Using the extended Melnikov method to study multi-pulse chaotic motions of a rectangular thin plate

Abstract

This paper investigates the multi-pulse global heteroclinic bifurcations and chaotic dynamics for the nonlinear vibrations of a simply supported rectangular thin plate by using an extended Melnikov method in the resonant case. The rectangular thin plate is subjected to spatially and temporally varying transversal and in-plane excitations, simultaneously. The equations of motion for the rectangular thin plate are derived from the von Kármán equation.

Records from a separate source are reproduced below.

DFT results

According to r2SCAN meta-GGA, a neutral Au antisite on the Nb site (site 2 of 7) in Au3Nb13 (Amm2, #38) (32-atom supercell, Nb-rich conditions) has a formation energy of 0.32 eV.
According to SCAN+rVV10, P replacing O (site 1 of 3) in lanthanum fluoride molybdate (C2/m, #12) (1 out of 16) has a theoretical widest gap near the Fermi level of 1.126 eV and a theoretical gap between filled and empty levels of 0.895 eV.
According to r2SCAN meta-GGA, a neutral Sr vacancy in Sr2MgIr3Sb4 (P-4m2) (30-atom cell) has a mean outward shift of the defect site's first shell of neighbours of -0.030 Å and a largest shift of a host atom of 0.206 Å.
According to PET-OMat-S+D3(BJ) (machine-learned potential), a neutral Ar interstitial defect in RbGeF2Cl (P2_1/m, #11) (40 atoms per supercell, pure elements as reference) has a formation energy of 0.84 eV.
At the rVV10 level, a (11-20) slab of Y2Mg6Ca (P6/mmm, #191) (13.5 Å slab) (remark: doubtful: it includes the strain energy of another functional's geometry) shows a surface energy of 0.91 J/m².
At the r2SCAN meta-GGA level, AlAg4Au (Cmmm, #65) shows a lattice constant a of 3.919 Å, a lattice constant b of 12.71 Å and a lattice constant c of 4.064 Å.
At the DFT (PBEsol) level, Ca2Nb2O7 (Fd-3m) shows a lattice constant a of 10.40 Å. Experimentally, it has a = 10.34 Å (diffraction).
According to SevenNet-0 (machine-learned potential), rock-salt lanthanum arsenide has a highest zone-centre vibration of the computed cell of 130.1 cm⁻¹.
According to WC, a (001) slab of PoSe3 (Im-3m, #229) (14.7 Å slab) (remark: doubtful: it includes the strain energy of another functional's geometry) has a surface energy of 0.30 J/m².
At the HISS level, Ga2AgLiSe4 (I-4, #82) shows a theoretical widest gap near the Fermi level of 2.827 eV and a theoretical gap between filled and empty levels of 2.827 eV. In experiments on Li0.5Ag0.5GaSe2 (alloy, I-42d), the band gap is 2.2 eV.
According to DFT (PBEsol), Cu2Zr2SiGeAs2 (P-4m2, #115) has a volume of 16.0 Å³ per atom.
At the MACE-MPA-0 (machine-learned potential) level, the neutral Co vacancy (site 4 of 4) in NiCo7Fe8 (I4/mmm, #139) (32 atoms per supercell, pure elements as reference) shows a formation energy of 1.70 eV.
According to SOGGA, a (010)-cut slab of Ni2VGe (roughly 8 angstroms thick, using the ordered phase's crystallographic axes, outermost nickel atoms replaced by platinum) has a work function of 4.76 eV.
At the r2SCAN meta-GGA level, a neutral As antisite on the Al site (4-fold site) in AlIn3N2As2 (Pm, #6) (32 atoms per supercell, pure elements as reference) shows a formation energy of 2.43 eV.
According to PET-OMat-S (machine-learned potential), Zr3VNi8Ga4 (Pm-3m) has a bulk modulus of 158 GPa.
According to optB88-vdW, Cu replacing Ir (site 1 of 3) in Ir4ScLa2Sb3 (C222, #21) (1 out of 12) (remark: doubtful: it includes the strain energy of another functional's geometry) has a substitution energy of -0.14 eV.
According to HISS, a (010) slab of scandium vanadate (P2/c, #13) (10.4 Å slab) has an electron affinity of 4.87 eV.
At the rev-vdW-DF2 level, the (110) surface of Ta5W4Ru (P4/mmm) (6.8 Å film) shows a theoretical band gap of 0.00 eV.
According to HSE06 hybrid DFT, TmPtP (P-6m2) has a theoretical band gap of 0.00 eV.
At the HSE06+D3 level, SnHf4Se9Te (Cm, #8) shows a theoretical smallest direct gap of 1.016 eV.
At the PET-OMAD-S (machine-learned potential) level, a (11-20) slab of CuKSe (P6_3/mmc, #194) (6.2 Å slab) shows a surface energy of 0.39 J/m².
According to SCAN+rVV10, CoTi3 (Cmcm, #63) has a density of states within about 0.4 eV of the Fermi level of 1.218 states/eV per atom.
At the HSE06 hybrid DFT level, a neutral vanadium antisite on the Nb site in VNbC (C2/m, #12) (36 atoms per supercell, pure elements as reference) (remark: doubtful: it includes the strain energy of another functional's geometry) shows a formation energy of 0.17 eV.
At the DFT (PBEsol) level, a neutral Rh vacancy in FeRhNi2 (P4/mmm) (32-atom cell, from the pure elements) shows a formation energy of 1.94 eV.
According to DFT (PBEsol), K4ZnAsP (R3m) has a bulk modulus of 17 GPa.
According to BEEF-vdW, Cu2BSe3 (Cmc2_1, #36) (remark: doubtful: it includes the strain energy of another functional's geometry) has a formation energy of -0.10 eV per atom.
According to r2SCAN meta-GGA, the (100) surface of Ti2Ni2CuAl5 (P4/mbm) (8.7 Å film) has a work function of 4.42 eV.
At the WC level, NbTiZrSb (I4/mmm, #139) shows a density of states within about 0.4 eV of the Fermi level of 0.783 states/eV per atom.
At the rev-vdW-DF2 level, TaHf2Te6 (C2/m, #12) shows a density of states within about 0.2 eV of the Fermi level of 0.459 states/eV per atom.
According to DFT (PBEsol), the (100) surface of ZrMn2B2 (I4/mmm) (8.4 Å film) has a work function of 4.40 eV.
According to r2SCAN+D3(BJ), a sheet of CuClI (C2/m) (1 layer) has a density of states within about 0.2 eV of the Fermi level of 0.734 states/eV per atom.
According to PET-OMat-S (machine-learned potential), a (010) slab of Rb2HOBr (P2_1/m, #11) (8.8 Å slab) has a surface energy of 0.19 J/m².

Applying the method of multiple scales and Galerkin’s approach to the partial differential governing equation, the four-dimensional averaged equation is obtained for the case of 1:2 internal resonance and primary parametric resonance. From the averaged equations obtained, the theory of normal form is used to derive the explicit expressions of normal form with a double zero and a pair of pure imaginary Eigenvalues. Based on the explicit expressions of normal form, the extended Melnikov method is used to analyze the multi-pulse heteroclinic bifurcations and chaotic dynamics of the rectangular thin plate. The contribution of the paper is the simplification of the extended Melnikov method. The extended Melnikov function can be simplified in the resonant case and does not depend on the perturbation parameter. The necessary conditions of the existence for the Shilnikov type multi-pulse chaotic dynamics of the rectangular thin plate are analytically obtained. Numerical simulations also display that the Shilnikov type multi-pulse chaotic motions can occur in the rectangular thin plate. Overall, both theoretical and numerical studies demonstrate that the chaos for the Smale horseshoe sense exists in the rectangular thin plate.